DBS Bank Ltd. expects more reforms in Chinese state-owned enterprises as merger and acquisition activities in the sector intensify, the Hong Kong Economic Journal reports.
Ginger Cheng Sze-ching, the bank’s managing director and large corporates head of institutional banking group, said a growing number of SOEs no longer seek a controlling stake in acquisitions, with the ownership threshold of some non-core businesses lowered to 30 to 40 percent.
They are also more keen on divesting from intensely competitive businesses, and this is likely to result in more mergers and acquisitions through asset swaps, spinoffs for separate listing and introduction of private capital, she said.
Consultation fees from related advisory services, coupled with loans for the “One Belt, One Road” initiative, will be the key growth drivers for lenders in the next three to five years, Cheng said.

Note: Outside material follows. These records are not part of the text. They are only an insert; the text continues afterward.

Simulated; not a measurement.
{"formula": "Bi3ScTi3O12", "space_group": "Pc", "property": "band gap", "method": {"name": "HSE06, without phonons or spin–orbit coupling, but for the values that name the coupling", "program": "dft", "known_error": "In our tests on 25 oxides of early transition metals to which it gave 2 to 4 eV, HSE06 missed the measured gap, mostly an edge of absorption, by 0.4 eV on average, and was usually too wide."}, "notes": ["HSE06's band edges were sought on its k-mesh, at points where the ground state's bands lie at or near their edges, and where its own levels pointed to a narrower gap. So a place that symmetry doesn't fix is usually taken from those bands, and is only rough.", "The change that spin–orbit coupling makes to the gap is from HSE06 made self-consistent with it.", "Coordinates of k are in the reciprocal axes of the conventional cell."], "values": {"band_gap_eV": 3.82, "gap_type": "indirect", "valence_top_at": "near k = (0.5, 0.5, −0.4)", "conduction_bottom_at": "zone-boundary point k = (0.5, 0, 0)", "least_direct_gap_eV": 3.88, "least_direct_gap_at": "zone-boundary point k = (0.5, 0, 0)", "band_gap_with_spin_orbit_eV": 3.51, "least_direct_gap_with_spin_orbit_eV": 3.59}, "structure": {"cell": {"a": 16.741, "b": 5.274, "c": 5.402, "beta": 98.08}, "sites": [["Bi", "2a", 0, 0.2319, 0], ["Bi", "2a", 0.1568, 0.2664, 0.5641], ["Bi", "2a", 0.4557, 0.252, 0.7017], ["Sc", "2a", 0.7243, 0.2527, 0.8645], ["Ti", "2a", 0.3254, 0.2511, 0.0946], ["Ti", "2a", 0.5934, 0.2506, 0.224], ["Ti", "2a", 0.8322, 0.257, 0.3633], ["O", "2a", 0.0785, 0.0067, 0.765], ["O", "2a", 0.0809, 0.4937, 0.2697], ["O", "2a", 0.2207, 0.2968, 0.0505], ["O", "2a", 0.3409, 0.0486, 0.7925], ["O", "2a", 0.363, 0.4681, 0.3797], ["O", "2a", 0.4785, 0.1642, 0.1183], ["O", "2a", 0.5678, 0.4573, 0.4683], ["O", "2a", 0.62, 0.0557, 0.8953], ["O", "2a", 0.7046, 0.3754, 0.2333], ["O", "2a", 0.788, 0.0472, 0.6144], ["O", "2a", 0.835, 0.4324, 0.0331], ["O", "2a", 0.9361, 0.1754, 0.4073]], "relaxed_in": "r²SCAN", "starting_structure": "a guess, made by putting other elements into another crystal's structure, and relaxing or resizing it with learned potentials"}, "ground_state": {"method": "r²SCAN", "program": "dft", "energy_above_hull_meV_per_atom": 8, "band_gap_eV": 2.74, "band_gap_with_spin_orbit_eV": 2.69, "magnetic_order": "none"}, "run_times": {"this_property": ["HSE06 single point with band energies (38 atoms, 30 k-points, bands at 8 k-points): 65 s on 32 vCPUs (AMD EPYC).", "HSE06 single point with band energies (38 atoms, 12 k-points, bands at 3 k-points): 51 s on 16 vCPUs (AMD EPYC).", "HSE06+SOC single point with band energies (38 atoms, 12 k-points, bands at 3 k-points): 4.8 min on 32 vCPUs (AMD EPYC).", "Together these used 3.4 vCPU-hours."]}}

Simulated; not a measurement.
{"formula": "Ba2B10O17", "space_group": "P-1", "property": "spin–orbit splittings at the band edges", "method": {"name": "r²SCAN with spin–orbit coupling", "program": "dft", "known_error": "In our tests on 11 semiconductors with no atom heavier than tellurium, r²SCAN's split-off energies were typically 5% under the measured ones (in Carrier and Wei, arXiv:cond-mat/0403409), while its gaps are usually too narrow, and its spin splittings have had only one test against measurement (Sakano et al., arXiv:1205.3005)."}, "notes": ["The bands, and so the gap, were made self-consistent with spin–orbit coupling, with no atom moved.", "The crystal has an inversion, which with time reversal keeps every level twofold, so no band's spins are split.", "Coordinates of k are in the reciprocal axes of the conventional cell.", "The remaining notes are on the crystal's structure and ground state.", "The gap in r²SCAN is typically 20 to 30% too narrow, by our tests."], "structure": {"cell": {"a": 6.733, "b": 9.926, "c": 10.116, "alpha": 76.09, "beta": 82.74, "gamma": 72.87}, "sites": [["Ba", "2i", 0.2279, 0.4776, 0.2096], ["Ba", "2i", 0.2477, 0.022, 0.278], ["B", "2i", 0.0143, 0.7686, 0.4741], ["B", "2i", 0.1356, 0.2497, 0.9799], ["B", "2i", 0.2164, 0.707, 0.8839], ["B", "2i", 0.2365, 0.5045, 0.5308], ["B", "2i", 0.2469, 0.1071, 0.6979], ["B", "2i", 0.2728, 0.7992, 0.6299], ["B", "2i", 0.2698, 0.9905, 0.9532], ["B", "2i", 0.3008, 0.3894, 0.7828], ["B", "2i", 0.3577, 0.2436, 0.4765], ["B", "2i", 0.4961, 0.271, 0.9892], ["O", "2i", 0.0508, 0.1337, 0.6603], ["O", "2i", 0.0707, 0.6655, 0.9774], ["O", "2i", 0.1211, 0.6242, 0.4482], ["O", "2i", 0.1343, 0.0976, 0.0087], ["O", "2i", 0.1603, 0.3118, 0.8327], ["O", "2i", 0.1565, 0.7768, 0.7538], ["O", "2i", 0.1675, 0.8293, 0.5153], ["O", "2i", 0.1667, 0.2312, 0.4301], ["O", "2i", 0.2491, 0.498, 0.6674], ["O", "2i", 0.2948, 0.2629, 0.0552], ["O", "2i", 0.3216, 0.0087, 0.8155], ["O", "2i", 0.3462, 0.3952, 0.4693], ["O", "2i", 0.3643, 0.866, 0.0396], ["O", "2i", 0.3975, 0.1577, 0.6145], ["O", "2i", 0.4157, 0.6703, 0.9194], ["O", "2i", 0.4689, 0.374, 0.8519], ["O", "2i", 0.4742, 0.8022, 0.6257]], "relaxed_in": "r²SCAN", "starting_structure": "a calculated one from the Alexandria database"}, "values": {"r²SCAN_gap_without_the_coupling_eV": 6.47, "r²SCAN_gap_with_the_coupling_eV": 6.47, "valence_top_at": "zone-boundary point k = (0.5, 0, 0)", "conduction_bottom_at": "Γ", "valence_spin_splitting_meV": 0, "valence_spin_splitting_coefficient_α_eV_Å": 0, "conduction_spin_splitting_meV": 0, "conduction_spin_splitting_coefficient_α_eV_Å": 0}, "ground_state": {"method": "r²SCAN", "program": "dft", "energy_above_hull_meV_per_atom": 0, "magnetic_order": "none"}, "notes_on_the_results": {"notes": ["Without the coupling, neither edge is a threefold level that lies clear of the other bands, so no split-off energy is given."]}, "run_times": {"this_property": ["r²SCAN+SOC single point with band energies (58 atoms, 18 k-points, with a search for the band edges over many further k-points): 49 s on 16 vCPUs (AMD EPYC)."]}}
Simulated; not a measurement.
{"formula": "MoRu2", "space_group": "C2/m", "property": "Mössbauer parameters", "of": {"nucleus": "99Ru"}, "method": {"name": "r²SCAN", "program": "dft", "known_error": "In our tests its isomer shifts missed 11 measured ones by 0.06 mm/s on average, of a range of 1.9."}, "notes": ["The parameters are for atoms at rest. Velocities are for the γ ray of 89.4 keV. The coupling is eQVzz, for the excited level's tabulated quadrupole moment Q of +231 mb (Stone, IAEA, INDC(NDS)-0833, 2021). A site's number counts its element's sites in the structure's order.", "The isomer shift is against Ru metal, from the density at the nucleus by a straight line that is fitted to the measured shifts of 11 sites. Four of those are complex ions, which we calculated in salts of our own choice. We haven't compared this nucleus's calculated couplings with measured ones.", "Where the asymmetry is near 1, the signs and Vzz's axis say little."], "caution": "Some of these results are doubtful; see the notes after them.", "structure": {"cell": {"a": 9.966, "b": 2.728, "c": 6.459, "beta": 104.04}, "sites": [["Mo", "4i", 0.0326, 0, 0.2999], ["Ru", "4i", 0.3037, 0, 0.3636], ["Ru", "4i", 0.3572, 0, 0.975]], "relaxed_in": "r²SCAN", "starting_structure": "a calculated one from the Alexandria database"}, "values": {"sites": {"Ru1": {"isomer_shift_mm_per_s": 0.06, "quadrupole_coupling_mm_per_s": -0.16, "Vzz_1e21_V_per_m2": -2.04, "asymmetry": 0.15, "Vzz_axis": "at 15° to its shortest bond (to Mo)"}, "Ru2": {"isomer_shift_mm_per_s": 0.07, "quadrupole_coupling_mm_per_s": 0.12, "Vzz_1e21_V_per_m2": 1.57, "asymmetry": 0.99}}, "mean_isomer_shift_mm_per_s": 0.06}, "ground_state": {"method": "r²SCAN", "program": "dft", "energy_above_hull_meV_per_atom": 53, "magnetic_order": "none"}, "notes_on_the_results": {"notes": ["At Ru2 the asymmetry is so near 1 that the quadrupole coupling and Vzz have no sign.", "By Löwdin's projections, Ru1's d orbitals hold 7.22 electrons, and dxy + dx²−y² − (dxz + dyz)/2 − dz² is −0.11, with z along the axis of Vzz; Ru2's d orbitals hold 7.22 electrons, and dxy + dx²−y² − (dxz + dyz)/2 − dz² is −0.03, with z along the axis of Vzz. These counts move charge from anions to cations, so they compare only between sites with like neighbours, and to about 0.03 electron. A positive imbalance makes Vzz more positive, but uneven p orbitals, which aren't counted, often outweigh it."]}, "run_times": {"this_property": ["r²SCAN single point with electric field gradients, 2 runs (6 atoms): 14 s (2,400 k-points) and 34 s (5,400 k-points) on 16 vCPUs.", "r²SCAN single point (6 atoms, 1,120 k-points): 17 s on 4 vCPUs (AMD EPYC).", "Together these used 14 vCPU-minutes."]}}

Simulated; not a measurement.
{"formula": "CuAl7", "space_group": "Fm-3m", "property": "plasma frequency and Fermi velocity", "method": {"name": "r²SCAN", "program": "The DFT code and BoltzTraP2 26.3.1", "known_error": "In our tests on 28 metals, its plasma frequencies missed the measured ones by 13% in the median and were mostly too high, most of all in the magnets Fe and FeSn, at 1.7 and 2.6 times the measured."}, "notes": ["BoltzTraP2 interpolated the bands from 969 irreducible k-points. The sums over the Fermi surface are at 300 K, without spin–orbit coupling. The plasma frequency is Drude's, unscreened. All electrons are taken to have one mean free path λ, which isn't calculated. Correlations that make electrons heavier are left out."], "values": {"plasma_frequency_eV": 8.03, "rms_fermi_velocity_1e5_m_per_s": 10.7, "resistivity_times_mean_free_path_1e-16_ohm_m2": 8.59}, "structure": {"cell": {"a": 7.876}, "sites": [["Cu", "4a", 0, 0, 0], ["Al", "4b", 0.5, 0.5, 0.5], ["Al", "24d", 0, 0.25, 0.25]], "relaxed_in": "r²SCAN", "starting_structure": "a calculated one from the Alexandria database"}, "ground_state": {"method": "r²SCAN", "program": "dft", "energy_above_hull_meV_per_atom": 67, "magnetic_order": "none"}, "notes_on_the_results": {"notes": ["On their own k-mesh, these sums have 0.33 states per eV and atom at the Fermi level."]}, "run_times": {"this_property": ["r²SCAN single point with band energies, 3 runs (8 atoms, 7×7×7 k-mesh): from 7 s (bands at 35 k-points) to 9 s (bands at 165 k-points) on 4 vCPUs (AMD EPYC), summing to 24 s.", "r²SCAN single point with band energies, 6 runs (8 atoms, 7×7×7 k-mesh): from 5 s (bands at 320 k-points) to 10 s (bands at 969 k-points) on 16 vCPUs (AMD EPYC), summing to 43 s.", "BoltzTraP2, band interpolation and Boltzmann transport, 5 runs (8 atoms): from 15 s (7 bands, 364 irreducible k-points) to 31 s (7 bands, 969 irreducible k-points) on 4 vCPUs (AMD EPYC), summing to 1.9 min.", "Together these used 21 vCPU-minutes."]}}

Such growth may help offset the fall in lending income as a result of declining overseas bond issuances by Chinese companies, she added.
Alexander Lee Ho-wan, strategist at DBS Vickers Securities in Hong Kong, said SOE reforms are aimed at reducing costs, expanding business scale and increasing bargaining power overseas.
The amount of US dollar-denominated bonds newly issued by Chinese enterprises in the first three weeks of April has risen, compared with the level in the first three months, but it still represents a fall on a year-on-year basis.